One of the best book titles I know is The Kingdom of God Is a Party. It brought to the reader’s attention the celebrations of Scripture – the festivals and festivities set down in Leviticus (Unleaved Bread, Firstfruits, Weeks, Trumpets, the Day of Atonement, etc.) and elsewhere – David dancing before the Ark, the Temple dedication, the wedding at Cana with Jesus, the Prodigal Son party and, finally, the marriage supper of the Lamb in Revelation.
The author had a point…from Torah to Revelation – parties throughout.
Christians have added their elaborate merriments with Christmas and Easter, and we celebrate them in ways that have spilled out to a secular world keen on their own holiday revelries.

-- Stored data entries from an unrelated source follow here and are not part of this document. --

Zr4NbC4 in I4/m, No. 87 by vdW-DF-C09 -> volume 14 Å³/atom
Pb3SnTe4 in C2/m, No. 12, biaxially strained by +0.5% in the (001) plane by DFT (r2SCAN) -> volume 34 Å³/atom
Ag2NiSn in P4/nmm, No. 129 by BEEF-vdW -> volume 18 Å³/atom
MgZn7O8 in Cm, +0.8% biaxial strain in the (100) plane by rigid-ion Morse (force field) -> volume 12 Å³/atom
ordered Hf2NiAs0.75P0.25 in Cm, No. 8 by DFT-PBEsol -> volume 16 Å³/atom
NbW7 in P4/mmm, No. 123 by hybrid DFT (HSE06) -> volume 16 Å³/atom
phosphorus pentafluoride in P4/n, No. 85 by rev-vdW-DF2 -> volume 13 Å³/atom
ZrPo in P63/mmc, No. 194, under uniaxial strain of +0.5% in the [1-100] direction by DFT-PBEsol -> volume 25 Å³/atom; vs observed: unstrained ZrPo (P63/mmc): volume 24.30 Å³/atom (diffraction)
Si5Ge6C in P3m1, No. 156 by GFN1-xTB (tight binding) -> volume 21 Å³/atom
In6AlSb7 in R3m, No. 160 by PBEsol+D3 -> volume 34 Å³/atom
NiAu6In2 in C2/m by DFT (r2SCAN) -> volume 17 Å³/atom
Pb2RuTaO6 in P4/mmm by TPSS -> volume 13 Å³/atom
ordered In0.125Ga0.375Al0.5N in P3m1, No. 156, under uniaxial strain of +2.25% in the [0001] direction by DFT (r2SCAN) -> volume 12 Å³/atom
carbon dioxide-I, pressure: 6 GPa by r2SCAN+D3(BJ) -> volume 11 Å³/atom; vs observed: CO2 (Pa-3) at ambient pressure: volume 14.82 Å³/atom (150 K, diffraction)
In3GaBSb5 in R3m, No. 160, under uniaxial strain of -3% in the [0001] direction by PET-MAD-S 1.6 (machine-learned potential) -> volume 30 Å³/atom
silica in Imma, No. 74 by DFT-PBEsol -> volume 11 Å³/atom; vs observed: SiO2 (P3221): volume 12.56 Å³/atom (diffraction)
Cd6S5Te in C2, No. 5 by DFT (r2SCAN) -> volume 27 Å³/atom
HfZrTa4Mo2C6 in Pm, -0.75% biaxial strain in the (010) plane by hybrid DFT (HSE06) -> volume 12 Å³/atom
SrYMg4Pt2 in Amm2 by HSE03 -> volume 23 Å³/atom
GaAlSe3 in Cmc21 by BEEF-vdW (remark: doubtful: it relaxed to a cell whose proportions differ from the given one's by over 8%) -> volume 26 Å³/atom
Li2YScTe4 in Imma, No. 74 by DFT-PBEsol -> volume 26 Å³/atom
Ni6Au2SnPb11 in Pm by MACE-MPA-0 (machine-learned potential) -> volume 23 Å³/atom
Co2RuNi2Al5 in P4mm, No. 99 by DFT-PBEsol -> volume 12 Å³/atom
Tl2MnSiS4 in I-42m, No. 121 by hybrid DFT (HSE06) -> volume 24 Å³/atom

Within r2SCAN+rVV10, a neutral Sn self-interstitial (Sn_i) in SnGeSe3 (P21/c) (40-atom supercell, elemental reference states) is found to have an energy of formation of 1.2 eV.
The (10-10) surface of Cu5Al (P-62m) (15.3 Å film) was studied in PBEsol, where its calculated band gap Eg equals 0.0 eV.
Within PBEsol, Al15AgNi2Co3 (Cm) is found to have a formation energy from the elements of -0.2 eV atom⁻¹.
Within r2SCAN+rVV10, the (10-11) facet of CaTiO3 (calcium titanate) (R-3) (4.4 Å slab) is found to have an ionization potential of 5.2 eV.
The (11-20) surface of In3GaPAs3 (P3m1) (10.5 Å film) was studied in HISS, where its calculated direct band gap equals 1.893 eV.
The (110) surface of Ca3Pd2Ag (P4/mmm) (5.0 Å film) was studied in HISS, where its work function φ equals 2.6 eV.
The (101) surface of Sr2Sb2Te (I4/mmm) (4.2 Å film) was studied in r2SCAN, where its E_vac − E_CBM equals 2.8 eV.
Within r2SCAN, Cu2Ca2SrBaN2 (Amm2) is found to have a θD^el of 294.8 K.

tetragonal Cs2CdGeBr6 [No. 99] was studied in DFT-r2SCAN, where its magnetic moment equals 0.00 μB/atom.
Within DFT-r2SCAN, orthorhombic intermetallic Na2Mg3Pb2 [No. 72] is found to have a magnetic moment of 0.00 μB/atom.
Within DFT-r2SCAN, orthorhombic lanthanum manganese cobalt silicide La2MnCo3Si4 [No. 21] is found to have a largest atomic moment of 3.06 μB, a magnetisation of 0.05 T, a size of the spin polarisation at Fermi level of 4 % and a lead of parallel spins over the best other order of 7 meV per magnetic atom.
Within DFT-r2SCAN, tetragonal intermetallic BaIr2Al2 [No. 139] is found to have a formation energy of -0.67 eV/atom.
Within r²SCAN+rVV10, orthorhombic Ag2HgSI2 [No. 36] is found to have a calculated band gap of 1.72 eV.
Sr2MgH6 [P-3m1] was studied in DFT-r2SCAN, where its magnetic moment equals 0.00 μB/atom.
orthorhombic titanium iridium oxide TiIrO4 [No. 47] was studied in DFT-r2SCAN, where its magnetic moment equals 0.00 μB/atom.
tetragonal intermetallic Mg4Os2Be [No. 139] was studied in r²SCAN+rVV10 (remark: the magnetic order is undecided), where its largest atomic moment equals 0.37 μB, its magnetisation equals 0.09 T, its size of the spin polarisation at Fermi level equals 12 % and its lead of parallel spins over the best other order equals 1.1 meV per magnetic atom.
cubic rubidium lithium europium chloride Rb2LiEuCl6 [No. 225] was studied in DFT-r2SCAN (remark: the magnetic order is undecided), where its largest atomic moment equals 6.12 μB, its magnetisation equals 0.25 T and its lead of parallel spins over the best other order equals 0.0 meV per magnetic atom.
monoclinic intermetallic Ca2NiSn2 [No. 12] was studied in DFT-r2SCAN, where its volume equals 24.6 Å³/atom.
Within DFT-r2SCAN, scheelite-type scandium orthophosphate is found to have an electronic permittivity by r2SCAN of 3.92.
Within DFT-r2SCAN, tetragonal intermetallic Li2SrAg2 [No. 139] is found to have a magnetic moment of 0.00 μB/atom.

Calculated properties

Q: What does HSE06 give for AlGa7As2Sb6 (#6)?
A: The calculated minimum vertical band gap is 0.484 eV.

In the lab, C22F14 (P21/c) shows a band gap of 2.5 eV (film, 10 nm).
Q: What does HSE12 give for C22F14 (#14) (-3% (010) biaxial strain)?
A: The calculated minimum vertical band gap is 1.458 eV and the hole effective mass mh* harmonically averaged over directions is 3.730 m_0.

Task: estimate the PBEsol result for Hg2Zn3MgTe6 (#5).
Answer: calculated minimum vertical band gap 0.624 eV

Q: What does rev-vdW-DF2 give for SbNSe (P21/c) (-1% biaxial strain in the (001) plane)?
A: The calculated minimum vertical band gap is 1.055 eV.

Q: What does WC give for ZnPb3S2Se2 (#156)?
A: The calculated minimum vertical band gap is 1.592 eV.

Task: estimate the HSE06+D3(BJ) result for C9H5N (#2) (+1.5% equibiaxial strain in (001), other strain components zero) (remark: doubtful: a control may not isolate what it is meant to, or may not be quite as described).
Answer: calculated minimum vertical band gap 3.952 eV

Task: estimate the HSE06 result for Ba3SiS4O (#160) (at p = 0.5 GPa).
Answer: calculated minimum vertical band gap 3.901 eV

Task: estimate the HSE06 result for Mg3CdSe4 (#25).
Answer: calculated minimum vertical band gap 2.916 eV and median optical transition energy 6.952 eV

Q: What does PBEsol give for ScO2 (#12) (+1.2% (001) biaxial strain)?
A: The calculated minimum vertical band gap is 3.475 eV.

Experiment gives Xe (solid, Fm-3m) at ambient pressure a band gap of 9.3 eV (55 K).
Task: estimate the PBEsol+D3(BJ) result for Xe (#194) (at p = 2 GPa).
Answer: calculated minimum vertical band gap 6.204 eV

Task: estimate the HSE06+D3(BJ) result for PoPBr (#156).
Answer: calculated minimum vertical band gap 0.365 eV

Q: What does PBEsol give for Zn3Se2Te (#119) (uniaxial [100] strain of +2%)?
A: The calculated minimum vertical band gap is 0.927 eV.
Simulation summary

Compound  Symmetry  System  Theory  Result
Ca₃Ag₂Ge  P4/mmm  -  r²SCAN  electronic density of states near the Fermi level (within about 0.2 eV) 0.467 states/eV per atom; ħω_p (directional average) 5.558 eV; Drude ħω_p (ab-plane component) 6.223 eV; intraband plasma energy for polarisation parallel to the c axis 3.903 eV; direction-averaged ρλ 13.00 10⁻¹⁶ Ω m²; bulk resistivity × MFP, basal plane 10.12 10⁻¹⁶ Ω m²
CsKPdC₂  P3m1  -  vdW-DF-C09  computed direct band gap 1.754 eV
YGaO₂Se  P4mm  -  LDA  computed VBM–CBM gap 0.97 eV
chalcopyrite ZnGeAs2  I-42d  -2% uniaxial strain along [100]  SevenNet-0 (machine-learned potential)  softest optical mode frequency at q = 0 (negative if unstable) 65.15 cm⁻¹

But today is the day when very few of us celebrate with enough panache, I fear. Today is the Day of Pentecost, the birthday of the Church.
Know any church today that threw a birthday party for the Body of Christ, the Bride of Christ? Any helium-filled red balloons in the sanctuary (for the tongues of fire)? Any noise of wind pre-sermon? Any birthday cake and a musical rendition of “Happy birthday to us…?” Dinner on the grounds? Baptisms? Testimonies of how the infilling Holy Spirit has changed your trajectory, and that of your family?
Probably not, and the lack of celebration might eerily suggest what we need to know about the anemic stature of the Church in the West.
One of the best books I have ever read and certainly the best book on Pentecost I know of is by Methodist missionary E. Stanley Jones titled The Christ of Every Road. He talks about the “why” of Pentecost after the Resurrection.
Draw a line through the New Testament and on one side is spiritual fumbling, hesitancy, inadequacy, defeat, and on the other side is certainty, courage, adequacy, victory. That line runs straight through Pentecost.
Jones is polite in these words. Truth is, with a personal relationship with Jesus such as no one has had since (they walked with Him intimately in the flesh!) the disciples denied Him, betrayed Him, argued over who of them was the greatest and, in the darkest moment of Jesus’ life, ran for their lives.
Then, Pentecost. And the abundant life they saw in Jesus became real for them, personally.
So – why don’t churches celebrate? It is laid down as a non-negotiable in Leviticus and while we are no longer required to hold an annual jamboree because of the teaching in the Torah we certainly can recognize the importance in the account following the Gospels.
Christmas, we celebrate. Easter, we observe with spiritual gusto. Pentecost – virtually nothing…in many churches, we don’t announce it or even preach on it.
I think I know the problem, and it was good-naturedly shared by a Facebook friend who is a pastor:
I joke every year (and it is really only a half joke) that as much as we decry the commercialization of Easter and Christmas, Pentecost could sure use some! The fact we haven’t yet created a Pentecost Claus or a Pentecost Bunny means it is a completely irrelevant holiday for most Christians. I long for a Pentecost commercialization that will drive people to church on that day so that I can tell them the commercialization that brought ’em is wrong and the Holy Spirit is the true reason for the season!
Funny, or really sad, and probably spot on. There may be something to the perspective that “we become what we celebrate.” If that approaches some degree of truth, then we perhaps should figure out a way to regain the party called Pentecost.
Our Christianity needs that filling Spirit.